In a recent turn of events, Glosbe, a prominent online dictionary platform, has found itself at the centre of a significant data leak. The breach, stemming from an exposed and unprotected MongoDB server, has put the personal information of nearly seven million users at risk.


What caused the data leak?

MongoDB, a widely-used database system favoured by businesses for its ability to manage vast amounts of document-oriented data, occasionally falls victim to misconfigurations. Unfortunately, such oversights can result in sensitive data becoming easily accessible to the public.

Upon discovering the publicly accessible database, the team promptly reported their findings. However, Glosbe failed to respond to these responsible disclosure reports. It wasn’t until the exposed server was brought to their attention that measures were taken to secure and close it.
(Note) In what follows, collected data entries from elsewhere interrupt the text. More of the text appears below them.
{"formula": "As4S4 (arsenic monosulfide)", "sg": "C2/c", "xc": "r2SCAN+rVV10", "electron effective mass for density of states calculations [m_0]": 3.4, "conduction band effective density of states Nc at room temperature [cm⁻³]": 1.6e+20, "energy separation between the two lowest conduction bands [eV]": 0.00, "hole eff. mass [m_0]": 1.1, "m*_DOS,h [m_0]": 1.1, "300 K effective density of valence-band states NV [cm⁻³]": 2.9e+19}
compound & symmetry & case & theory & work function φ [eV] \\
\hline
TaGaSi & Fdd2 & (100) surface & r²SCAN & 3.90 \\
Computed values

lanthanum palladium phosphide LaPdP in P6₃/mmc
functional: AM05
E_f: -1.33 eV/atom

ordered Sc₀.₂₅In₀.₂₅Al₀.₅N in P4̄m2, 15 GPa
functional: r2SCAN
remark: without LO-TO splitting
highest-frequency Γ mode without LO–TO splitting: 818 cm⁻¹

titanium tantalum gallium carbide TiTaGaC in P3̄m1, +1.5% isotropic strain within the (0001) plane
functional: MACE-MPA-0 (machine-learned potential)
V/N: 14.4 A^3/atom

Ru-Pt compound RuPt₅ in Cmmm
functional: r2SCAN
electronic density of states near the Fermi level (within about 0.2 eV): 1.470 states/eV per atom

Computed values

the reaction SiI3OCH(CH2N(CH3)2)(CH3)* → SiI2OCH(CH2N(CH3)2)(CH3)* + I* on Ni/Si-terminated NiSi(111)
functional: harmonic transition-state theory on rev-vdW-DF2
remark: this method missed its lab check on barriers; it probably has a faster way to split
base-10 logarithm of the forward reaction rate constant in s⁻¹ at 200 °C: 10.4
base-10 logarithm of the forward reaction rate constant in s⁻¹ at 300 °C: 10.9
base-10 logarithm of the forward reaction rate constant in s⁻¹ at 400 °C: 11.2
log10 of the backward rate constant in site⁻¹ s⁻¹ at 300 °C and unit coverages: -2.7
log10 of the reaction probability per gas-surface collision at 300 °C: 0.0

HSE06@PBE predicts that a (0001) slab of rhombohedral Y₂O₃ (yttrium(III) oxide) (R-3c) (7.6 Å film) has a calculated bandgap energy of 4.13 eV. When bulk Y2O3 (Ia-3) is measured, the band gap is 5.5 eV.
PBE gives O substituting for N in Ti2CN (R-3m) (14.3% O) a lattice parameter a of 3.032 Å, a unit cell dimension c of 14.93 Å, a mean distance between the dopant and its 6 nearest neighbours of 2.212 Å and a volumetric strain based on volume per atom of 0.309 %.
PW91 gives Al substituting for Cd (site 3 of 6) in Cd2SSe (P3m1) (1 in 18) (remark: doubtful) a total magnetic moment per cell of 0.408 μ_B and a max. atomic spin moment ms of 0.045 μ_B.
PBE gives a (11-20) slab of rhombohedral MoWC (R3m) (4.5 Å film) a surface energy of 3.19 J m⁻².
AgCl (silver monochloride) (I41/amd) | PBE0@PBE | calculated band gap 3.8 eV [expt.: AgCl (phase not stated): band gap = 3.3 eV (single crystal, 4.2 K, indirect)]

The data exposed in this breach encompassed a plethora of personal details, including encrypted passwords, social media identifiers, and additional user information. Unfortunately, the duration for which the database remained unprotected remains unclear. Consequently, it’s impossible to confirm whether malicious actors were able to locate and export the compromised data.

This breach not only jeopardizes the privacy and security of millions of Glosbe users but also exposes them to various risks, including identity theft, phishing attacks, and unauthorized account access. This highlights the danger of such leaks, no matter the size of the organisation/business. Not only does this damage the reputation of Glosbe, but it also may lead to action being taken by the GDPR. This is why now, more than ever, enhanced Cyber Security practices are needed, and efficient employee training is crucial to avoiding accidental leaks.


The aftermath?

No comment has been provided by Glosbe yet. It is safe to assume though, that it will not end positively.